Number 5 is the one that really bugs me. Why do we as Christians over-inflate this topic so much? My hunch is that it’s because if you’re straight, it’s not even a glimmer on your scale of temptations. So it’s a lot easier to condemn than gluttony when you’re headed to the church pot luck after service. Who wants to condemn something they themselves are guilty of? Homosexuality is over-inflated because it’s the easiest to judge. And that REALLY gets my goat.
I mean just imagine if there was a BMI scale at the entrance to the church and we turned away anyone who was out of the “normal” range. Can you even imagine? But that’s exactly the stance we’ve taken on homosexuality.
Yep, we have heterosexual couples living together not even trying to hide it, but that doesn’t even raise an eyebrow anymore. Divorce is more prevalent in the church than outside, and it’s normal. When I was teaching in children’s ministry, I had to change, “Take this to your mom and dad” to “Take this to your parents” and even the plural made it uneasy for some kids.
I don’t think, however, that this means we soften our stand against homosexuality as a sin, but that we tighten our stand on everything else.
I am not saying that the typical response is the right one, but do you think it has anything to do with how “in your face” homosexuality has become? I think it’s rare to find an adulterer or glutton that demands that you observe them engaging in their particular sin – and then demands that you call it right and good and normal. That insists that scripture doesn’t actually say that what they are doing is wrong, and dares you to say differently.
Perhaps not with adultery or gluttony, but there are other sins that are under debate as to whether or not they’re really sins. I knew a guy who felt fiction books were sinful because we’re called to be truth-tellers, and fiction is not true. I completely disagreed, and in fact when I found out his beliefs I was a guest in his home and was reading a fictional book. Does that mean I was “in his face”? No, but I wasn’t going to change my reading habits just because he thought my actions were sinful. Sometimes the Bible can be interpreted differently and it’s not up to us to hammer our believes and interpretations over people’s heads.
Then again, isn’t gluttony pretty in-your-face anyway?
Good point and might I add that I was involved in a conservative bible study organization many years ago that did just that…if you tipped the BMI scale you were not asked to be a leader of the group and if you gained weight during the year and didn’t “look” the part anymore, you were asked to take a leave. All Christians are seriously flawed so we all need the mercy of God in our lives. There is no distinction.

» **WHAT IS NEEDED**
Answer these from the comments about sin and the church:
1. What wording replaced "Take this to your mom and dad" in children's ministry?
2. Why did one man feel that fiction books were sinful?
3. In the conservative bible study organization, what were people asked to do if they gained weight during the year and didn't "look" the part anymore?

» **COLLECTED DATA**

First-principles data

Calculations on CH3NCH2 on Si-terminated RhSi(011) in the MnP structure, indexed with b < a < c with r2SCAN+rVV10//rev-vdW-DF2 (remark: the same calculation in rev-vdW-DF2 missed its lab check on binding energies) yield a Gibbs adsorption energy within the harmonic approximation at 200 °C and 10 Pa of -0.37 eV, a Gibbs adsorption energy within the harmonic approximation at 300 °C and 10 Pa of -0.13 eV and a Gibbs adsorption energy within the harmonic approximation at 400 °C and 10 Pa of 0.12 eV. Calculations on SiF3I adsorbed on Si-terminated TaSi2(10-12) with optB88-vdW//rev-vdW-DF2 (remark: the same calculation in rev-vdW-DF2 missed its lab check on binding energies) yield a Gibbs adsorption energy within the harmonic approximation at 200 °C and 10 Pa of 0.79 eV, a Gibbs adsorption energy within the harmonic approximation at 300 °C and 10 Pa of 1.03 eV and a Gibbs adsorption energy within the harmonic approximation at 400 °C and 10 Pa of 1.27 eV.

» **WRITTEN RESPONSE**
1. "Take this to your parents."
2. He felt that we're called to be truth-tellers, and fiction is not true.
3. They were asked to take a leave.